It started with an offer of help, bolstered by offers of "plenty of money, a roof over my head, food every day, drink and drugs", said Oliver.
"[Miley] gave me a way of getting out of Leeds and out of my drink problem - it sounded too good to be true," he said.
Once in the car, he was driven to Enderby in Leicestershire and shown to the caravan where he would live.
He said: "It was a scruffy, horrible little dingy thing. Not clean at all. Really small.
"There was another worker in there but he left straight away. He said he was going to the toilet and I'm still waiting for him to come back now. I don't know what happened to him."
Before beginning work for the Connors in Leicestershire, Oliver said he was given three days to "dry out" from heavy drinking, something that was needed to get over "the shakes".
He said: "I was Miley's only worker with him at the time. You name it, I did it. Driveways, manholes, all that sort of thing."
Payment was not guaranteed but on the days he was paid he received £10, which he said was enough for him to buy drink, some food and tobacco.
"[Miley] promised a great life and it wasn't a great life at all," he said.
"We worked six days a week, sometimes seven, from daylight to darkness and in every weather.
"I had no way of getting out of it, or getting away. Once I was there that was it. My past life was over. Gone.
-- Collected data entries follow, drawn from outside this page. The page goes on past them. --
Computed values

With AMSET without the carriers' screening of phonons (r²SCAN's bands fitted to HSE06's, without spin-orbit coupling), we obtain for SbSiTe3 (#148) (temperature: 600, bands: hse06, carriers: electrons, doping: 19) a relative contribution of polar optical phonons to electron scattering in the pure crystal at 600 K of 91 %, a Fröhlich scattering rate for electrons in the pristine material at 600 K of 60.2 per ps, an electron conductivity σn at 600 K (10¹⁹ electrons/cm³, AMSET) of 152 S/cm and a thermoelectric power from AMSET for 10¹⁹ electrons/cm³ at 600 K of -234 μV/K.
With HSE06, we obtain for TiSn8GeO20 (#35) a ΔEf of -1.8 eV per atom.
Calculations on AgMg2InTe4 (#121) with evGW0 yield a theoretical energy gap of 2.5 eV.
With Meep, on r²SCAN+rVV10, we obtain for Tl3Pb4Bi (Pmna) a dense-line contrast of the mask of 94.6 % and a two-pitch best-focus delta of the mask of 20.2 nm.
With r²SCAN, we obtain for Nb4NiGe(112) (#124) (NM calculation) a workfunction of 4.1 eV.
With r²SCAN+rVV10 with the gap of HSE06, with independent particles, we obtain for In4Se3 (Pnnm) a largest principal refractive index in the long-wavelength limit of 3.83 and an oscillator energy in the single-oscillator model of refractive index dispersion of 1.8 eV.
With Boltzmann equation in r²SCAN+rVV10, we obtain for NbI2Br2 (#71) a relative coherence contribution to the lattice thermal conductivity at 300 K (BTE, r2SCAN) of 5.56 %, a lattice thermal conductivity anisotropy ratio κ_max/κ_min at 300 K (BTE, r2SCAN) of 5.43, a lattice thermal conductivity along the least conductive direction at 300 K (BTE, r2SCAN) of 0.48 W/m-K, an average phonon broadening relative to mode frequency at 300 K from the BTE with the r2SCAN functional of 2.15 % and a mean κ_lat at T = 300 K obtained by solving the phonon Boltzmann equation with r2SCAN force constants of 1.25 W/m-K.
Calculations on Y4Al4O11 (P1) with derived from AMSET without the carriers' screening of phonons (r²SCAN's bands fitted to HSE06's, with spin-orbit coupling), and from the phonons' Boltzmann equation (r²SCAN) yield a dimensionless figure of merit at 900 K, optimised over electron concentration, with the phonon thermal conductivity scaled from 300 K of 0.0404.
With r²SCAN+rVV10, we obtain for Ga4SnSb2Te (#121) a volume per atom of 29 Å^3/atom.
With r²SCAN, we obtain for Ba2CoTeO6 (#164) a theoretical density of 6.66 g/cm3 and a cohesive energy Ec of 4.93 eV per atom.
Calculations on La2MgFeO6 (#12) with r²SCAN yield a highest magnetic moment on any atom of 3.09 μB and a saturation magnetic polarisation Js of 0.00 T.
With r²SCAN, we obtain for Ga2SiS (#122) a maximum directional lattice thermal conductivity at 300 K from the Boltzmann transport equation with r2SCAN of 13.41 W/m-K.
With HSE06, we obtain for Gd2MoO6 (#15) (remark: without scattering by spins) a 300 K lattice thermal conductivity (LTC) along a from the Peierls–Boltzmann equation using HSE06 of 2.08 W/m-K, a bb component of the lattice thermal conductivity tensor at 300 K (BTE with HSE06 force constants) of 2.00 W/m-K, a κL along c at 300 K (HSE06, phonon BTE) of 2.66 W/m-K, an isotopically pure mean κL at 300 K (HSE06, BTE) of 2.26 W/m-K and a lattice thermal conductivity along the most conductive direction at 300 K from the Boltzmann transport equation with HSE06 of 2.69 W/m-K.
Calculations on KAg3In2 (Cmcm) with r²SCAN yield a bulk modulus K of 40 GPa.
Calculations on ordered ZnTe0.5Se0.5 (#160) with HSE06+D3 yield a theoretical Eg^dir of 1.58 eV, a theoretical Eg^SOC of 1.29 eV, a theoretical density of 5.64 g/cm3 and an energy above the convex hull of competing phases of 30 meV/atom. When ZnTe0.5Se0.5 (alloy, F-43m) is measured, the band gap is 2.3 eV and the band gap is 2.12 eV.
With r²SCAN+rVV10, we obtain for Zn2GeTe4 (#121) a theoretical density of 5.59 g/cm3, an energy above the convex hull of competing phases of 17 meV/atom and a cohesive energy Ec of 2.78 eV per atom.
Calculations on Ag2CdSnTe3Se (Cm) with r²SCAN+rVV10 yield a ΔEf of -0.3 eV per atom.
With r²SCAN with the gap of HSE06, with independent particles, we obtain for Zn2VO4 (#91) an imaginary part of the film's refractive index at 248 nm of 0.53 and a film n at 248 nm of 2.57.
With r²SCAN, we obtain for Sc2S3 (#71) a volume per atom of 22 Å^3/atom.
Calculations on chalcopyrite ZnSnAs2 (I-42d) (temperature: 300) with r²SCAN yield a maximum directional lattice thermal conductivity at 300 K from the Boltzmann transport equation with r2SCAN of 18.06 W/m-K, an isotropic average of the lattice thermal conductivity tensor at 300 K without isotopic disorder (phonon Boltzmann equation, r2SCAN meta-GGA) of 17.76 W/m-K, a four-phonon contribution to the total scattering rate of heat-carrying phonons at 300 K (BTE, r2SCAN) of 10.5 %, a Λ50 at 300 K (phonon BTE, r2SCAN) of 238.2 nm, a lattice thermal conductivity along the a axis at 300 K from the Boltzmann transport equation with r2SCAN of 16.96 W/m-K and a lattice thermal conductivity along the b axis at 300 K (BTE, r2SCAN) of 16.96 W/m-K. Experimentally, it has a thermal conductivity of 15 W/(m K) (chalcopyrite, 300 K).
Calculations on Ag2AlBS4 (#82) with perturbation theory (r²SCAN) yield an electronic dielectric constant supplied to AMSET of 6.1.
With r²SCAN+rVV10, we obtain for Li3VSe4 (P-43m) a volume per atom of 28 Å^3/atom.
With r²SCAN+rVV10, we obtain for CaPb3Te4 (#166) an effective electron mass mn* in the direction of lowest mass of 0.20 m₀, a heaviest principal electron mass of 1.07 m₀, an energy separation to the next conduction band at the CBM of 0.39 eV, a smallest splitting between the lowest and next conduction bands near the conduction band minimum of 0.32 eV, an energy of the lowest opposite-spin conduction state above the conduction band minimum of 0.00 eV and an effective hole mass mh* along the direction of smallest mass of 0.15 m₀.
Calculations on Fe3Co4Ga (#123) with r²SCAN+DMFT at 600 K with a fixed double counting, paramagnetic, from the conductivity under 0.5 eV yield a plasma energy from the DMFT conductivity integrated up to 0.5 eV of 4.13 eV.
With r²SCAN, we obtain for ordered IrBr0.5Cl2.5 (#8) a ΔEf of -0.7 eV per atom.
With Boltzmann equation in r²SCAN, with Cu's mass set to 107.9, we obtain for CuZn2GaTe4 (#121) (temperature: 300, mass of: Cu, mass: 107.9) a relative coherence contribution to the lattice thermal conductivity at 300 K (BTE, r2SCAN, one element's mass changed) of 1.16 %, a Γ_4ph/Γ_total of heat-carrying phonons at 300 K (r2SCAN, BTE, mass of one element changed) of 14.0 %, a phonon MFP at 50% κL accumulation at 300 K from the r2SCAN BTE with the atomic mass of one element modified of 189.5 nm, a lattice thermal conductivity along the a axis at 300 K from the Boltzmann transport equation in r2SCAN with the atomic mass of one element changed of 8.76 W/m-K, a κl,b (300 K, BTE, r2SCAN, mass substitution on one element) of 8.76 W/m-K and a c-axis lattice thermal conductivity at 300 K from the Boltzmann transport equation in r2SCAN with the atomic mass of one element altered of 8.97 W/m-K.
Calculations on the (111) surface of Ba2YIrO6 (Fm-3m) with r²SCAN yield a workfunction of 1.6 eV.
With r²SCAN+rVV10, we obtain for InGa2Sb3 (#9) a theoretical density of 5.65 g/cm3, an energy above the convex hull of competing phases of 7 meV/atom and a cohesive energy Ec of 3.05 eV per atom.
With r²SCAN+rVV10, we obtain for TlAgHgSe3(31-2) (#8) a surface formation energy of 0.3 J/m².
Calculations on ZrCu3 (#59) with r²SCAN yield a theoretical energy gap of 0.0 eV.
With r²SCAN, of the electrons alone, at long wavelengths, we obtain for MgSiAsP (I212121) a linear birefringence of 0.064 and an index of refraction of 2.861.
Calculations on MgB (R-3m) with r²SCAN+rVV10 yield a theoretical density of 2.32 g/cm3, an energy above the convex hull of competing phases of 14 meV/atom, a cohesive energy Ec of 4.18 eV per atom and a DOS at the Fermi level of 0.23 per eV per atom.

That's how they wanted it."
And that was how he had it for eight months, before police raided the Kirk Lane site, in Enderby, in March 2011, arresting Miley in the process.
In a simultaneous raid, Miley's father-in-law William, aged 52, and mother-in-law Mary Connors, 48, known as Brida, were arrested at The Willows site in Staverton, Gloucestershire.
A further raid at Common Lane in Mansfield led to the arrest of their son, Johnny Connors, 29. Another son, James, 20, was arrested in Denmark.
Gloucestershire Police said that 19 suspected victims were "rescued" during the five raids.
The force said it collected more than 8,000 hours of surveillance footage while monitoring the Connors.
For Oliver, it all became too much at one point and he tried to escape, which he recalls as a "horrendous" experience.
He said: "I had just about had enough. I had not been in contact with any of my family, work was getting me down all the time, and I didn't like the stuff I was doing for them, so I did a runner.
"[Miley] caught me on the same day in Leeds. He said 'what you playing at?' and I froze. I panicked. Proper scared, I couldn't believe he had picked me up, all the way up in Leeds."
During the trial, the jury heard the Connors' workers would get a "good whipping" if a certain standard of work was not met.
They were given one account of "hosing-down sessions" where the men were stripped and washed down, and another worker having told police "slaps were a way of life".
Oliver said he witnessed other workers being hit, some with shovels, and with some he just saw the physical aftermath of a beating.
It is an experience he believes is not uncommon.
He said: "I'm hoping that it gets recognised around the country that it's going on.
"There are people out there getting treated badly and made to do things that they don't want to do."